The ‘Un Certain Regard’ section at Cannes often throws up some out-of-the-mainstream jewels, and director Hany Abu-Assad is hoping his ‘Omar’ will win honours for Palestine. It blends politics and romance, and has an undercurrent of political uprising and prison that its lead actor insists has nothing to do with the movie’s location.
“The fact that it is an international story, it happens in the West Bank but it doesn’t even say in the film that it happens in the West Bank. So everybody can identify with it. Everybody can really go with it. I think it has a very strong political message but it is underneath, it is not straightforward which I think is the genius of the film,” says Adam Bakri.

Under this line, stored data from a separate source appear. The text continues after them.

* C15 Zn2Zr [Fd-3m]: mBEEF calculated Eg 0.00 eV; vs experiment: band gap 0 eV (a metal, no gap)
* monoclinic C2H12B2N2 [P21/c], at 2 GPa: HSE06+D3 calculated Eg 7.64 eV
* ScBr2I [C2/m], +2.4% biaxial strain in the (001) plane, other dimensions held: RS-DDH calculated Eg 4.42 eV
* Ca3GeO [Imma], +2.25% uniaxial strain along [010], other dimensions held: r²SCAN50 calculated Eg 2.35 eV; vs experiment: unstrained Ca3GeO (Imma): band gap 0.8 eV (powder, diffuse reflectance)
DFT results

amorphous InGaZnO4 quenched at 3 K/ps, Ga atom (neighbours O at 1.92, 1.97, 2.00, 2.02 and 2.06 Å; H at 1.72 Å; nearest metal Ga at 2.96 Å; 1.72 Å from the defect) at interstitial H (charge -1; as H on metal; nearest metals Ga at 1.7 Å, Zn at 1.8 Å, Ga at 2.5 Å, In at 2.9 Å and In at 3.2 Å) by DFT-r2SCAN (remark: not checked against measurements; a learned potential made the glass; usually not the lowest form at this charge; without the cell's charged background, about 0.2 eV higher per unit of positive charge; with the core hole its sign may differ) → initial-state Ga 1s binding-energy shift (relative to its element's mean in the defect-free film) -0.19 eV, initial-state Ga 1s binding-energy shift (relative to the same atom without the defect) -0.20 eV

Q: What does r2SCAN+rVV10 give for Nd:Hf$_{0.5}$Zr$_{0.5}$O$_{2}$ in the antipolar Pbca phase, 12.5 cation% Nd, with compensating V_O on 3.12% of O sites (zero external stress, random alloy modelled by one Hf$_{14}$Zr$_{14}$Nd$_{4}$O$_{62}$ SQS)?
A: The CN_eff(Nd) is 6.8, the average bond length of Nd is 2.365 Å, the CN_eff(Hf) is 6.6, the average bond length of Hf is 2.127 Å, the CN_eff(Zr) is 6.6 and the average bond length of Zr is 2.145 Å.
With PBEsol, we obtain for tetragonal CrCo₂Ge (chromium cobalt germanide) [P4/mmm, tetragonal] (at 6 GPa) a volume of 11.1 Å^3/atom.

Calculations on triclinic BiNbO₄ (bismuth orthoniobate) [P-1, triclinic] (biaxially strained by +0.5% in the (010) plane) with PET-OMat-S (machine-learned potential) yield a volume of 14.3 Å^3/atom. Measurements on unstrained BiNbO4 (P-1) find a volume of 13.55 Å³/atom (diffraction).

With PET-OMat-S (machine-learned potential), we obtain for rhombohedral Cr₂Hf₂C₃ (chromium hafnium carbide) [R3m, rhombohedral] (ε_biax = +2% in the (10-10) plane, all other strains zero) an energy difference ΔE with respect to the unstrained lattice of 12.51 meV per atom and a mean in-plane normal stress in the tension-positive convention of 7.981 GPa.

With r2SCAN+D3(BJ)-ATM+SOC, we obtain for orthorhombic La-Pd-Cd compound La₃Pd₄Cd₄ [Immm, orthorhombic] a mean density of states in a window of roughly ±0.4 eV centred on E_F of 0.555 states/eV per atom.

Calculations on Ag3Co3Al [R3m] (spins ferromagnetic) with AM05 yield a net spin moment of 0.48 Bohr magnetons per atom.

Calculations on cubic Ir-Ni compound Ir₇Ni [Fm-3m, cubic] with SevenNet-0 (machine-learned potential) yield a bulk modulus of 333 GPa.

Calculations on tetragonal Ti-Ru-Ni-Al compound Ti₄Ru₂NiAl₉ [P4mm, tetragonal] with PBEsol yield an elastic constant C33 of 186.1 GPa, an elastic constant C44 of 101.6 GPa, a VRH Poisson's ratio of 0.288, an aggregate compressional wave velocity V_P of 6.839 km s⁻¹, an isotropic aggregate V_S of 3.734 km s⁻¹ and a Debye temperature from elastic constants of 507.2 K.

Calculations on cubic SiC₂N₄ [Pn-3m, cubic] (biaxially strained by +1.2% in the (111) plane) with LDA yield a calculated minimum direct band gap of 4.237 eV.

Director Hany Abu-Assad agrees with his leading man’s sentiment. He believes that the central theme in the movie is love.
“Love, I don’t know anybody in this world who didn’t enter the experience of being madly in love with someone. Me too. And I am always fascinated by how people lose themselves in this subject and how they become insecure. Actual insecurity is the reason why people are in love, but also why this love ends up very badly,” he said.
In 2006 Abu-Assad’s ‘Paradise Now’ won the Golden Globe for Best Foreign language film, and it received an Oscar-nomination in the same category. ‘Omar’ would like to do at least as well.